# [TASKS TO PERFORM]
1/ From the commit message about vec_perm changes, list every file name that begins a line starting with an asterisk.
2/ In the commit message about vec_perm changes, what was can_vec_perm_p renamed from?

# [TEXT FOR ANALYSIS]
_ _ _ _ _

Change vec_perm checking and expansion level.

The can_vec_perm_p interface changed to use a C integer array.  This
allows easy re-use from the rtl level and the gimple level within
the vectorizer.  It allows both to determine if a given permutation
is (un-)supported without having to create tree/rtl garbage.

The expand_vec_perm interface changed to use rtl.  This allows easy
re-use from the rtl level, so that expand_vec_perm can be used in the
fallback implementation of other optabs.

        * target.def (vec_perm_const_ok): Change parameters to mode and
        array of indicies.
        * doc/tm.texi: Rebuild.
        * config/i386/i386.c (ix86_vectorize_vec_perm_const_ok): Change
        parameters to mode and array of indicies.
        * expr.c (expand_expr_real_2) [VEC_PERM_EXPR]: Expand operands here.
        * optabs.c (can_vec_perm_p): Rename from can_vec_perm_expr_p.
        Change parameters to mode and array of indicies.
        (expand_vec_perm_1): Rename from expand_vec_perm_expr_1.
        (expand_vec_perm): Rename from expand_vec_perm_expr.  Change
        parameters to mode and rtx inputs.  Try lowering to QImode
        vec_perm_const before trying fully variable permutation.
        * optabs.h: Update decls.
        * tree-vect-generic.c (lower_vec_perm): Extract array of indices from
        VECTOR_CST to pass to can_vec_perm_p.

_ _ _ _ _

# [RECORD EXCERPTS]
Relaxed structures: Ba4ZnCd

Biaxial strain was applied to Ba4ZnCd in the (001) plane. Positive strain is tensile. Indices refer to the conventional cell of the ordered crystal (Cmmm). On the tetragonal axes of the simpler crystal in which Cd and Zn aren't told apart, (001) is of the type {110}. The atoms and the rest of the lattice relaxed, so that the only stress is the imposed one.

Ba4ZnCd (Cmmm), relaxed in PBEsol (our DFT code):
{"group": "Cmmm", "cell": {"a": 5.853, "b": 14.735, "c": 5.853}, "sites": [["Ba", "4i", 0, 0.3701, 0], ["Ba", "4j", 0, 0.1294, 0.5], ["Cd", "2a", 0, 0, 0], ["Zn", "2c", 0, 0.5, 0.5]]}

Ba4ZnCd (Cmmm), relaxed in vdW-DF3-opt1 (Quantum ESPRESSO):
{"group": "Cmmm", "cell": {"a": 5.845, "b": 14.652, "c": 5.845}, "sites": [["Ba", "4i", 0, 0.3693, 0], ["Ba", "4j", 0, 0.1301, 0.5], ["Cd", "2a", 0, 0, 0], ["Zn", "2c", 0, 0.5, 0.5]]}

Ba4ZnCd (Cmmm), relaxed in r2SCAN+SOC (our DFT code):
{"group": "Cmmm", "cell": {"a": 5.972, "b": 15.386, "c": 5.972}, "sites": [["Ba", "4i", 0, 0.3727, 0], ["Ba", "4j", 0, 0.1269, 0.5], ["Cd", "2a", 0, 0, 0], ["Zn", "2c", 0, 0.5, 0.5]]}

Ba4ZnCd (Cmmm), relaxed in HSE06 (our DFT code):
{"group": "Cmmm", "cell": {"a": 6.025, "b": 15.406, "c": 6.021}, "sites": [["Ba", "4i", 0, 0.3704, 0], ["Ba", "4j", 0, 0.1292, 0.5], ["Cd", "2a", 0, 0, 0], ["Zn", "2c", 0, 0.5, 0.5]]}

Ba4ZnCd (Cmmm), relaxed in rev-vdW-DF2 (CP2K):
{"group": "Cmmm", "cell": {"a": 5.994, "b": 14.972, "c": 5.994}, "sites": [["Ba", "4i", 0, 0.3678, 0], ["Ba", "4j", 0, 0.132, 0.5], ["Cd", "2a", 0, 0, 0], ["Zn", "2c", 0, 0.5, 0.5]]}

Ba4ZnCd (Cmmm), -1.5% biaxial strain in the (001) plane, relaxed in r2SCAN (our DFT code):
{"group": "Cmmm", "cell": {"a": 5.885, "b": 15.156, "c": 6.021}, "sites": [["Ba", "4i", 0, 0.3716, 0], ["Ba", "4j", 0, 0.1274, 0.5], ["Cd", "2a", 0, 0, 0], ["Zn", "2c", 0, 0.5, 0.5]]}

Ba4ZnCd (Cmmm), -1.5% biaxial strain in the (001) plane, relaxed in PBEsol (our DFT code):
{"group": "Cmmm", "cell": {"a": 5.765, "b": 14.517, "c": 5.898}, "sites": [["Ba", "4i", 0, 0.3689, 0], ["Ba", "4j", 0, 0.1299, 0.5], ["Cd", "2a", 0, 0, 0], ["Zn", "2c", 0, 0.5, 0.5]]}

Ba4ZnCd (Cmmm), -1.5% biaxial strain in the (001) plane, relaxed in r2SCAN+SOC (our DFT code):
{"group": "Cmmm", "cell": {"a": 5.883, "b": 15.155, "c": 6.019}, "sites": [["Ba", "4i", 0, 0.3716, 0], ["Ba", "4j", 0, 0.1274, 0.5], ["Cd", "2a", 0, 0, 0], ["Zn", "2c", 0, 0.5, 0.5]]}

Ba4ZnCd (Cmmm), -1.5% biaxial strain in the (001) plane, relaxed in HSE06 (our DFT code):
{"group": "Cmmm", "cell": {"a": 5.932, "b": 15.19, "c": 6.066}, "sites": [["Ba", "4i", 0, 0.3695, 0], ["Ba", "4j", 0, 0.1296, 0.5], ["Cd", "2a", 0, 0, 0], ["Zn", "2c", 0, 0.5, 0.5]]}

Ba4ZnCd (Cmmm), -3% biaxial strain in the (001) plane, relaxed in r2SCAN (our DFT code):
{"group": "Cmmm", "cell": {"a": 5.795, "b": 14.925, "c": 6.068}, "sites": [["Ba", "4i", 0, 0.3704, 0], ["Ba", "4j", 0, 0.128, 0.5], ["Cd", "2a", 0, 0, 0], ["Zn", "2c", 0, 0.5, 0.5]]}

Ba4ZnCd (Cmmm), -3% biaxial strain in the (001) plane, relaxed in PBEsol (our DFT code):
{"group": "Cmmm", "cell": {"a": 5.677, "b": 14.296, "c": 5.946}, "sites": [["Ba", "4i", 0, 0.3678, 0], ["Ba", "4j", 0, 0.1305, 0.5], ["Cd", "2a", 0, 0, 0], ["Zn", "2c", 0, 0.5, 0.5]]}

Ba4ZnCd (Cmmm), -3% biaxial strain in the (001) plane, relaxed in r2SCAN+SOC (our DFT code):
{"group": "Cmmm", "cell": {"a": 5.793, "b": 14.924, "c": 6.067}, "sites": [["Ba", "4i", 0, 0.3704, 0], ["Ba", "4j", 0, 0.128, 0.5], ["Cd", "2a", 0, 0, 0], ["Zn", "2c", 0, 0.5, 0.5]]}

Ba4ZnCd (Cmmm), -3% biaxial strain in the (001) plane, relaxed in HSE06 (our DFT code):
{"group": "Cmmm", "cell": {"a": 5.842, "b": 14.958, "c": 6.114}, "sites": [["Ba", "4i", 0, 0.3686, 0], ["Ba", "4j", 0, 0.1301, 0.5], ["Cd", "2a", 0, 0, 0], ["Zn", "2c", 0, 0.5, 0.5]]}

Ba4ZnCd (Cmmm), -4.5% biaxial strain in the (001) plane, relaxed in r2SCAN (our DFT code):
{"group": "Cmmm", "cell": {"a": 5.706, "b": 14.694, "c": 6.118}, "sites": [["Ba", "4i", 0, 0.3692, 0], ["Ba", "4j", 0, 0.1285, 0.5], ["Cd", "2a", 0, 0, 0], ["Zn", "2c", 0, 0.5, 0.5]]}

Ba4ZnCd (Cmmm), -4.5% biaxial strain in the (001) plane, relaxed in PBEsol (our DFT code):
{"group": "Cmmm", "cell": {"a": 5.589, "b": 14.075, "c": 5.993}, "sites": [["Ba", "4i", 0, 0.3665, 0], ["Ba", "4j", 0, 0.1311, 0.5], ["Cd", "2a", 0, 0, 0], ["Zn", "2c", 0, 0.5, 0.5]]}

Ba4ZnCd (Cmmm), -4.5% biaxial strain in the (001) plane, relaxed in vdW-DF3-opt1 (Quantum ESPRESSO):
{"group": "Cmmm", "cell": {"a": 5.582, "b": 13.993, "c": 5.991}, "sites": [["Ba", "4i", 0, 0.3658, 0], ["Ba", "4j", 0, 0.1317, 0.5], ["Cd", "2a", 0, 0, 0], ["Zn", "2c", 0, 0.5, 0.5]]}

Ba4ZnCd (Cmmm), -4.5% biaxial strain in the (001) plane, relaxed in r2SCAN+SOC (our DFT code):
{"group": "Cmmm", "cell": {"a": 5.704, "b": 14.693, "c": 6.117}, "sites": [["Ba", "4i", 0, 0.3692, 0], ["Ba", "4j", 0, 0.1285, 0.5], ["Cd", "2a", 0, 0, 0], ["Zn", "2c", 0, 0.5, 0.5]]}

Ba4ZnCd (Cmmm), -4.5% biaxial strain in the (001) plane, relaxed in HSE06 (our DFT code):
{"group": "Cmmm", "cell": {"a": 5.752, "b": 14.727, "c": 6.164}, "sites": [["Ba", "4i", 0, 0.3677, 0], ["Ba", "4j", 0, 0.1305, 0.5], ["Cd", "2a", 0, 0, 0], ["Zn", "2c", 0, 0.5, 0.5]]}

Ba4ZnCd (Cmmm), -4.5% biaxial strain in the (001) plane, relaxed in rev-vdW-DF2 (CP2K):
{"group": "Cmmm", "cell": {"a": 5.722, "b": 14.296, "c": 6.145}, "sites": [["Ba", "4i", 0, 0.3646, 0], ["Ba", "4j", 0, 0.1333, 0.5], ["Cd", "2a", 0, 0, 0], ["Zn", "2c", 0, 0.5, 0.5]]}

Ba4ZnCd (Cmmm), -4.5% biaxial strain in the (001) plane, other dimensions held, relaxed in r2SCAN (our DFT code):
{"group": "Cmmm", "cell": {"a": 5.706, "b": 14.694, "c": 5.975}, "sites": [["Ba", "4i", 0, 0.3692, 0], ["Ba", "4j", 0, 0.1289, 0.5], ["Cd", "2a", 0, 0, 0], ["Zn", "2c", 0, 0.5, 0.5]]}

Ba4ZnCd (Cmmm), -4.5% biaxial strain in the (001) plane, other dimensions held, relaxed in PBEsol (our DFT code):
{"group": "Cmmm", "cell": {"a": 5.589, "b": 14.075, "c": 5.853}, "sites": [["Ba", "4i", 0, 0.3666, 0], ["Ba", "4j", 0, 0.1315, 0.5], ["Cd", "2a", 0, 0, 0], ["Zn", "2c", 0, 0.5, 0.5]]}

Ba4ZnCd (Cmmm), -4.5% biaxial strain in the (001) plane, other dimensions held, relaxed in r2SCAN+SOC (our DFT code):
{"group": "Cmmm", "cell": {"a": 5.704, "b": 14.693, "c": 5.973}, "sites": [["Ba", "4i", 0, 0.3692, 0], ["Ba", "4j", 0, 0.1289, 0.5], ["Cd", "2a", 0, 0, 0], ["Zn", "2c", 0, 0.5, 0.5]]}

Ba4ZnCd (Cmmm), -4.5% biaxial strain in the (001) plane, other dimensions held, relaxed in HSE06 (our DFT code):
{"group": "Cmmm", "cell": {"a": 5.752, "b": 14.727, "c": 6.019}, "sites": [["Ba", "4i", 0, 0.3678, 0], ["Ba", "4j", 0, 0.1308, 0.5], ["Cd", "2a", 0, 0, 0], ["Zn", "2c", 0, 0.5, 0.5]]}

_ _ _ _ _

# [ANSWERS BY ITEM NUMBER]
1/ target.def, doc/tm.texi, config/i386/i386.c, expr.c, optabs.c, optabs.h, tree-vect-generic.c

2/ can_vec_perm_expr_p